For some, reason Lyn was very fragile this afternoon. I think it was a combination of being tired, allergies and a worry about tonight's activities. Since there was no Merry Makers, the respite provider said perhaps they, she, Lyn & another client, would go eat then to a movie. While she goes to a movie once week with day hab, it is not a favorite activity. I asked what movie she saw but she didn't remember the name or what it was about. I asked her if she liked it and she said she did.
It doesn't matter really what is upsetting her because my job is to protect her at all costs. If that means keeping her home I'll do that. If it means suggesting she's tired, I'll do that. If it means suggesting she just play with Nikka, I will do that as I did. I see the relief when I make such suggestions because she isn't able to make decisions as she previously did. She can make decisions if they are very simple, rudimentary.

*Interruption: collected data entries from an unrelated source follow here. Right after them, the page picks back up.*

- Ga2MgN4Sn in No. 7: an optimally tuned hybrid (PBE-based, with a spin-orbit correction) theoretical difference between the minimum direct gap and the fundamental gap with the optimally tuned hybrid functional 0.00 eV
- CS2O3F2 in P3121, scheme: MBD, parts: molecules: HSE06+TS (on r²SCAN+rVV10's structures) TS-corrected HSE06 lattice energy E_latt 69.8 kJ mol⁻¹
- AsLiMg in No. 216: AFQMC on the volume (with the RPA's size correction) B0 (AFQMC) 50.5 GPa, AFQMC atomic volume 19.51 Å3/atom, AFQMC volume correction -0.1 %
- Mn2ZnGa in P4/mmm: PBEsol+DMFT at 600 K with a fixed double counting, paramagnetic energy gap from paramagnetic DMFT 0.0 eV, largest single-axis instantaneous local moment from dynamical mean-field theory 3.35 μB, local magnetic moment at long times in dynamical mean-field theory 3.11 μB
- MnP2O7 in P63/m: r²SCAN+U (remark: the magnetic order is undecided) largest local moment 2.58 μB, saturation magnetisation μ_0M_s 0.29 T, magnetic energy difference ΔE = E_other − EFM (lowest-energy other order) 0.0 meV per magnetic atom
- Mg2O3V in No. 12, start: HSE06: spin-polarised G₀W₀@HSE06 HSE06+G0W0 offset of the lowest empty d level above the conduction band minimum 1.33 eV
- CrNiSi in No. 62: r2SCAN meta-GGA enthalpy of formation -0.42 eV atom⁻¹
- Cu7Mn11O24 in No. 1: r²SCAN+U largest local moment 3.46 μB, saturation magnetisation μ_0M_s 0.96 T, absolute spin polarisation at the Fermi level 100 %, magnetic energy difference ΔE = E_other − EFM (lowest-energy other order) -13 meV per magnetic atom
- V2WO6 in P42/mnm: r²SCAN+U net magnetic moment μ 0.00 μB per atom
- CNb2S MAX phase in No. 194: r2SCAN meta-GGA volume 13.8 Å3/atom
- tetragonal CeNbO4: r2SCAN meta-GGA (remark: the magnetic order is undecided) largest local moment 0.94 μB, saturation magnetisation μ_0M_s 0.14 T, magnetic energy difference ΔE = E_other − EFM (lowest-energy other order) 0.0 meV per magnetic atom
- VP2 in C2/m: r²SCAN, quasi-harmonic to first order average linear CTE at 300 K (r2SCAN) 7.1 ×10⁻⁶ K⁻¹, mean linear CTE (300–1000 K, r2SCAN) 8.1 ×10⁻⁶ K⁻¹, mode-averaged Grüneisen parameter at 300 K calculated with the r²SCAN functional 1.30, (∂P/∂T)_V at 300 K (r2SCAN) 3.29 MPa/K
- two-layer pseudowollastonite (CaSiO3) in C2/c: r2SCAN meta-GGA enthalpy of formation -3.26 eV atom⁻¹ [expt.: formation enthalpy = -377.4 kcal/mol (α (pseudowollastonite), 298 K)]
- Ni2Y3Zn9 in No. 71, (010)-oriented surface, spin-restricted: r2SCAN meta-GGA surface formation energy 1.29 J/m^2
- Mn2O12P3 in No. 148: r²SCAN+U (remark: the magnetic order is undecided) net magnetic moment μ 0.06 μB per atom
- I6PdSe2 in No. 2, (01-2)-oriented surface: r²SCAN+rVV10 surface formation energy 0.20 J/m^2
- Ir2Pt4Si5 in No. 11: r2SCAN meta-GGA net magnetic moment μ 0.00 μB per atom
- Ca2Cu2Si in No. 71: r2SCAN meta-GGA bulk elastic modulus 62 GPa
- AgI3V in No. 148: r2SCAN meta-GGA (remark: the magnetic order is undecided) largest local moment 2.69 μB, saturation magnetisation μ_0M_s 0.21 T, magnetic energy difference ΔE = E_other − EFM (lowest-energy other order) 0.0 meV per magnetic atom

I think she began thinking about another movie tonight and she couldn't handle that. I told her she needed to tell her respite provider she didn't want to go to a movie and she said she would. I doubt she would be able to do that because she wants to please everyone. I said all she had to do was speak up and no one would be mad at her. "Yes, I know." But she wouldn't and I know that.
The tears started flowing while were were on the Interstate. I asked what was wrong. Then, I asked if she wanted to stay home tonight. "Yes" She is tired but it's more than just that. I don't think she's able to really tell me what's wrong and is open to suggestions.
It seems to me that in this area she has regressed so very much. She seems relieved when I make these decisions but she's not aware of this change. Nor would she be. Yet, herein lies the contradiction of your sister. She is still able to tell someone what to do if they aren't feeling good or she can tell someone the best way to clean a carpet that a dog has stained. But she can't tell someone if she doesn't want to do what they suggest.